It’s International Open Access Week which means it’s a good time to talk a bit about The Digital Press at the University of North Dakota. It just so happens that we have a new open access book in production even as we speak: Shawn Graham’s Failing Gloriously and Other Essays which features a foreword from Eric Kansa and an afterword from Neha Gupta.
It’s an intriguing volume that updated the venerable academic memoir for our contemporary situation and, at the same time, offers personal commentary on the digital humanities, archaeology, teaching, and our changing professional landscape.
The table of contents don’t really do it justice, but if you’re interested in an advanced copy and would consider blurbing it, drop me an email!
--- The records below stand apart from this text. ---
RhPt (Pnma), (110) surface by ML-DFT-r2SCAN => E_vac − EF 5.12 eV
HfW3 (Immm, No. 71) by ML-DFT-r2SCAN => electron-phonon resistivity at 300 K 9.3 micro-ohm cm
P4/mbm YB4(001) on Pnma PdGe(111) by ML-r2SCAN+rVV10 (remark: this method failed a lab check) => work of separation 3.11 J m-2
V2Co3Ni (Cmmm), (100) surface by ML-RPBE => adsorption energy of atomic hydrogen at the GGA-RPBE level -0.69 eV
LuTiSiO5 (P-1) by ML-r2SCAN+U => G-modulus 72 GPa
crystalline Mo3NbN4 on amorphous Al2O3 by ML-DFT-r2SCAN (remark: a learned potential made the glass; this method failed a lab check) => effective metal work function 3.59 eV
Li-doped Al at 800 K by ML-DFT-r2SCAN => free energy of grain boundary segregation -0.21 eV
Hg0.6875Cd0.3125Te/Zn0.125Mg0.875S0.0625Te0.9375 on Hg0.5Cd0.5Te(001) by ML-HSE06 with spin–orbit coupling (remark: this method failed a lab check) => CBO (Zn0.125Mg0.875S0.0625Te0.9375 relative to Hg0.6875Cd0.3125Te) 1.60 eV
Nb6Cr7Rh7 (P-6, No. 174) by ML-r2SCAN+rVV10 => bulk modulus B0 191 GPa
CuVMoO6 (P-1), at 300 K by ML-r2SCAN+U => monoisotopic lattice thermal conductivity 3.03 W m-1 K-1
ordered Mg0.25Zn0.75Te (I-42m, No. 121), (001) facet, from the bulk band edges by ML-DFT-HSE06 => valence band maximum below the vacuum level 5.68 eV
bilayer NaOs2O4(OH) by ML-r2SCAN+rVV10 (remark: this method failed a lab check) => work of separation 0.641 J m-2
Sc2SnO (Pnma) by ML-r2SCAN+rVV10 => estimated bandgap energy 0.00 eV
BaGa2SnO6 (C2/c, No. 15) by ML-DFT-HSE06 => optical dielectric constant 3.33
monolayer PtSe2 on Sb(0001) by ML-r2SCAN+rVV10 => unrelaxed work of separation W_sep 0.27 J m-2
amorphous Ge13Sb9Se53S25 by ML-r2SCAN with HSE06's shift (remark: a learned potential made the glass; this method failed a lab check) => estimated optical band gap Eg from the Tauc plot 1.72 eV
Ga2AsSb(001) with a PtBi overlayer by ML-r2SCAN with HSE06 band edges (remark: this method failed a lab check) => n-SBH 0.22 eV
amorphous Si32B25Ti23Zr20 oxide by ML-DFT-r2SCAN (remark: a learned potential made the glass) => static dielectric constant ε0 9.2
interface of AlGaAs (Al content 31.25%) with AlAsP (P content 87.5%) grown on GaAs(001) by ML-HSE06 with spin–orbit coupling (remark: this method failed a lab check) => VBO (Al0.3125Ga0.6875As relative to AlAs0.125P0.875) 0.69 eV
amorphous Si88Al8Sc4 oxynitride with 60% N by ML-DFT-r2SCAN (remark: a learned potential made the glass) => static dielectric constant ε0 7.49
AlGaPN (R3m, No. 160), (11-20) facet by ML-r2SCAN+rVV10 => valence band maximum below the vacuum level 5.48 eV
Cu2Mg2O3 (Pmm2, No. 25), (101) facet by ML-DFT-r2SCAN => specific surface energy 0.92 J m-2
amorphous SiAsTeS (atomic ratio Si:As:Te:S = 4:17:15:64) by an ML model of a learned potential => density 3.10 g/cc
Hf3Co2GaGe3 (P-6m2) by ML-DFT-r2SCAN => plasma frequency 2.21 eV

Here’s the table of contents:
From a design perspective, I used Miller Text for the body of the book for the first time ever. It’s a “Scotch style” font that often appears in newspaper and periodicals. I thought that it fit the short essays in this book and communicated their contemporaneity and vibrancy. The use of Miller style fonts in magazines like The New Yorker also ensured that it communicated an accessible seriousness of purpose. For the titles, I used a compressed version of Akzidenz-Grotesk because it echoes the balance between the significance of this book in the present (Akzidenz-Grotesk being famously favored in early 20th-century emphemera) but also a kind of historical weight. Despite it’s modest origins, Akzidenz-Grotesk has become a serious font that harkens to a day before the ubiquity of Futura, Helvetica or other mid-century san serif typefaces. Age does that to a font!